Wales was only brought into the state taxation system with the Act of Union of 1536. Taxation of individuals was technically an extraordinary event, with each tax being levied separately to provide additional income for particular circumstances (a subsidy). Documents are available covering collections of tax in 1555-57, 1563-65, 1566-68, 1571-73, 1597-98, 1621-25, 1628-29 and 1661-63. Unfortunately, many of them are in poor condition and very difficult to read; at present only one has been transcribed for these pages.
Taxation List 1557
On 5 November 1555 Parliament granted a subsidy over two years, payable by 1 March 1556 and 10 March 1557. There was a sliding scale of charges on moveable goods, i.e. (for native persons): £5 - £10 = 8d.; £10 - £20 = 12d.; £20 and more = 16d. On lands there was a minimum threshold of 20s. per annum, on which the tax payable was 2s. per pound. The surviving assessment for Abergavenny hundred, Monmouthshire is undated, but was received by the Exchequer in 1558 or earlier and is explicitly for a second collection of a subsidy. Llangattock Lingoed is included with Llanfihangel Crucorney. (E179/1/148/7)
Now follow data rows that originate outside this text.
Within r2SCAN+rVV10, Ba2SmInTe5 (Cmc21) is found to have an electron mass (along a) of 0.15 m_e, an electron mass (along c) of 0.26 m_e and an electron mass (along b) of 1.0 m_e. ErPaMoO6 (P42nm) was studied in r²SCAN, where its site moments without 4f moments (Pa) equals 0.08 μB and its site moments without 4f moments (Mo) equals 1.04 μB. Within r2SCAN shifted to the HSE06 gap, La5Gd3O12 (P1) is found to have a refractive index at long wavelengths of 1.95, an electronic permittivity of 3.81, a refractive index at 589 nm of 1.99, a birefringence at long wavelengths of 0.003, a birefringence at 589 nm of 0.004 and a Abbe number of 38. Within r2SCAN+rVV10, C18H6F10 (P-1) is found to have a distance to the next valence band of 0.91 eV. Within r2SCAN+rVV10, CuIrTe4 (C2/m) is found to have a width of hyperbolic range of 0.00 eV and a mean interband ε2 from 800 to 2500 nm of 38. La8RhIr3Au4 (R-3m) was studied in r²SCAN, where its volume equals 28 Å³/atom. Within r2SCAN shifted to the HSE06 gap, KTlZrF6 (P-31c) is found to have a refractive index at long wavelengths of 1.53, an electronic permittivity of 2.34, a refractive index at 589 nm of 1.55, a birefringence at long wavelengths of 0.012, a birefringence at 589 nm of 0.010 and a Abbe number of 46. Within r²SCAN, Ba5Pt2O9(O2) (C2/c) is found to have a magnetic moment of 0.0 μB/atom. Within r²SCAN, Ru2Rh3Pt (Cmcm) is found to have an absorption of a small sphere in water (400 to 700 nm) of 6.6 μm²/μm³ and an absorption of a small sphere in water (700 to 1350 nm) of 1.4 μm²/μm³. Sr2YUS6 (P21/c) was studied in r2SCAN+rVV10, where its computed least direct gap equals 1.41 eV and its computed band gap with spin-orbit coupling equals 1.19 eV. Within HSE, Ac2PH2Cl (P-3m1) is found to have a computed least direct gap of 2.23 eV, a computed band gap with spin-orbit coupling of 2.22 eV and a computed least direct gap with spin-orbit coupling of 2.22 eV. Zr4Ni2Ga5 (P2/m) was studied in r²SCAN, where its field gradient Vzz (Ni) equals 6.04 ×10²¹ V/m², its field gradient's asymmetry (Ni) equals 0.50, its quadrupole coupling size (Ni) equals 23.7 MHz and its highest NQR line (Ni) equals 12.3 MHz. CeZnF6 (R-3) was studied in r²SCAN, where its energy above hull equals 37 meV/atom, its cohesive energy equals 4.76 eV/atom and its density equals 4.26 g/cm³. Within r²SCAN, V5MoCr4 (P4/mmm) (remark: metallic, and in good metals electrons carry most of the heat) is found to have a bulk over shear modulus of 2.24, a longitudinal sound speed of 5.71 km/s, a transverse sound speed of 3.02 km/s, a mean sound speed of 3.38 km/s, a Debye temperature of 427 K and a minimum lattice thermal conductivity of 1.2 W/(m K). Within r²SCAN, Sn-119 Mossbauer data on Sc6In5Sn (Immm) is found to have an isomer shift against CaSnO3 or SnO2 (Sn) of 1.82 mm/s, a quadrupole splitting (Sn) of 1.32 mm/s, a field gradient Vzz (Sn) of -15.9 ×10²¹ V/m² and a field gradient's asymmetry (Sn) of 0.04. Within r²SCAN, NbNi9Si2 (P4/mmm) is found to have a formation energy of -0.4 eV/atom.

Within DFT (PBEsol), BaSrRhPb (R3m) (remark: doubtful) is found to have a mean Fermi velocity ⟨vF⟩ of 2.998 10⁵ m/s.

Computed values

Formula, Space group, System, Theory, Remark, Result, experimental value
ordered Zn₀.₅Hg₀.₅Se₀.₇₅Te₀.₂₅, "Pm, #6", -, PET-MAD-S 1.6+D3(BJ) (machine-learned potential), -, cell volume per atom 26.9 Å³/atom, -
GeSSc₂Te₃, -, sheet, DFT (LDA), doubtful, electron affinity χ 5.18 eV, -
As₂Ge₂STe₄, "Cm, #8", -, DFT-PBEsol, doubtful: it includes the strain energy of another functional's geometry, formation enthalpy -0.01 eV per atom, -
Ba₂GaO₆Ta, "P4/mmm, #123", -1.2% biaxial strain in the (100) plane, MACE-MPA-0 (machine-learned potential), -, lowest zone-center optical phonon frequency (negative if imaginary) 51.57 cm^-1, -
ordered In₀.₅Ga₀.₅P₀.₅As₀.₅, "P3m1, #156", -0.5% biaxial strain in the (11-20) plane, WC, -, calculated band gap Eg 0.33 eV, -
GaP, -, -, PET-OMat-S (machine-learned potential), -, cell volume per atom 20.9 Å³/atom, volume = 20.24 Å³/atom (diffraction)
C₄Co₃Hf, "P6₃/m, #176", -, DFT-PBE, -, magnetic moment 0.00 μ_B/atom, -
AsGa₃P₂, "C222, #21", -, DFT-PBE, -, cell volume per atom 21.8 Å³/atom, -
ordered GeS₁.₅Se₀.₅, -, sheet, DFT-PBEsol, doubtful, electron affinity χ 5.66 eV, -
GaAl4Sb5, R3m, +0.75% biaxial strain in the (0001) plane, PET-OMAD-S (machine-learned potential), -, cell volume per atom 29.4 Å³/atom, -
InAl2NSb2, I-4m2, -, DFT-r2SCAN, -, mean density of states in a window of roughly ±0.2 eV centred on EF 0.304 states/eV per atom, -
CoCuIn₂, "P4/mmm, #123", -, SevenNet-0 (machine-learned potential), not the ground state; doubtful: it relaxed to a cell whose proportions differ from the given one's by over 8%; without LO-TO splitting, highest phonon wavenumber at q = 0 (without LO–TO splitting) 175 cm^-1, -
O₅Ta₂, "Cmmm, #65", "+1% biaxial strain in the (001) plane, other dimensions held", mBJ, -, calculated direct band gap 4.080 eV, "unstrained O5Ta2 (Amm2): band gap = 4.0 eV (powder, diffuse reflectance)"
CuGa₅Se₈, "F-43m, #216", on the lattice of CuAl5Se8, DFT-r2SCAN, -, lowest zone-center optical phonon frequency (negative if imaginary) 47.75 cm^-1, -
Al₂NiTi, "I4/mmm, #139", -, DFT-PBEsol, -, mean density of states in a window of roughly ±0.2 eV centred on EF 1.065 states/eV per atom; average Fermi velocity 2.160 10⁵ m/s; spin polarization near the Fermi level 1.82 %; maximum spin magnetic moment on a single atom 0.152 μ_B, -
ordered W₀.₅Mo₀.₅Te₂, -, sheet, GLLB-SC, -, electron effective mass 0.45 m_e, -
Simulation summary

At the rSCAN level, CuPN2 (I-42d) shows a calculated widest gap near the Fermi level of 2.148 eV and a calculated gap between filled and empty levels of 2.148 eV.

DFT results

We ran r2SCAN on CrB-type YCo (space group Cmcm) and found that its density of states within about 0.2 eV of the Fermi energy is 0.985 states/eV per atom and its mean Fermi speed is 1.807 10⁵ m/s. When tetragonal Ga4ScTi2 (space group I4/mmm) is calculated with HSE06 (remark: doubtful: the average over energy may be far from the value at the Fermi level itself, and can even change the other way), the density of states within about 0.2 eV of the Fermi energy is 0.493 states/eV per atom. When CaIn2O4 (space group P21/m) is calculated with M05, the calculated band-gap energy is 4.40 eV. Experimentally, CaIn2O4 (orthorhombic, Pnma) has a band gap of 3.88 eV (powder, diffuse reflectance). When orthorhombic CGeHf3 (space group Cmcm) (constrained to the Hf3SiC lattice) is calculated with r2SCAN, the mean distance to the closest neighbouring atom is 2.361 Å and the Ge-site bond length averaged over the 8 nearest neighbours is 2.802 Å. We ran PBEsol on orthorhombic BeCd2MgSe2Te2 (space group Cmm2) and found that its hole effective mass (harmonic mean over directions) is 0.294 m₀, its arithmetic mean of the Voigt and Reuss shear moduli is 18.42 GPa, its Young's modulus (Voigt–Reuss–Hill average) is 49.10 GPa, its highest zone-center phonon frequency of the computed cell is 431.1 cm^-1, its ΔE_mix vs. P-42m BeMgCd2Te4 and P-42m BeMgCd2Se4 is 18.17 meV atom⁻¹ and its νH is 0.333. We ran PET-MAD-S 1.6 (machine-learned potential) on tetragonal LGSe (LiGaSe2) (space group P-4m2) and found that its elastic constant C44 is 20.94 GPa, its νH is 0.285, its speed of sound (longitudinal, polycrystalline) is 3.992 km s⁻¹, its transverse sound velocity vt of the polycrystalline aggregate is 2.190 km s⁻¹ and its ΘD (elastic) is 255.2 K. We ran HSE06 on rhombohedral HfLaP2 (space group R-3m) and found that its volume per atom is 21.9 Å^3/atom. We ran HSE12 on orthorhombic Co2Ta (space group Cmmm) and found that its density of states within about 0.2 eV of the Fermi energy is 0.230 states/eV per atom. We ran PBEsol on tetragonal AgCuGe2Sr (space group I-4m2) and found that its volume per atom is 19.5 Å^3/atom. We ran HSE06 on tetragonal ordered Mg0.2Cd0.8Se (space group I-4m2) and found that its calculated minimum vertical band gap is 1.817 eV. When Rh2In2Sn (space group P-3m1) (+3% biaxial strain in the (0001) plane) is calculated with HSEsol, the lowest q = 0 optical phonon frequency ν_opt (minus sign if imaginary) is 98.06 cm^-1. When trigonal As2BaCu2Sr (space group P-3m1) is calculated with r2SCAN, the elastic constant C33 is 92.15 GPa, the elastic constant C44 is 37.18 GPa, the νH is 0.221, the speed of sound (longitudinal, polycrystalline) is 4.447 km s⁻¹, the transverse sound velocity vt of the polycrystalline aggregate is 2.661 km s⁻¹ and the ΘD (elastic) is 305.3 K.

DFT results

Crystal	Space group	Functional	Result
Mn5Si2Al	I4/mmm	v2-sregTM	total magnetic moment per atom 0.72 μ_B/atom
monoclinic TaWTiS6	Cm	BEEF-vdW	DOS near EF (about ±0.2 eV) 0.395 states/eV per atom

Calculated properties

Calculations on InB3N4 in #25 with r2SCAN (remark: doubtful: the gap is so narrow that the bands may be crossed or inverted) yield a computed minimum vertical band gap of 0.080 eV.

The Hearth Tax 1662 - 1689
The Hearth Tax was introduced by the government of Charles II in 1662 and was repealed by William and Mary in 1689. Under it, each liable householder was to pay one shilling for each fire, hearth and stove within their property at each of the twice-yearly collections, Michaelmas - 29 September - and Lady Day - 25 March. Liable householders were those whose house was worth more than 20s. a year and who contributed to local church and poor rates. However, lists of those exempt are sometimes given. The surviving records are mainly for times when the tax was administered by royal officials, usually the petty constables; on other occasions it was farmed out. The main return for Monmouthshire cannot be precisely dated: it could relate to any one of the years 1663, 1664, 1669 or 1672.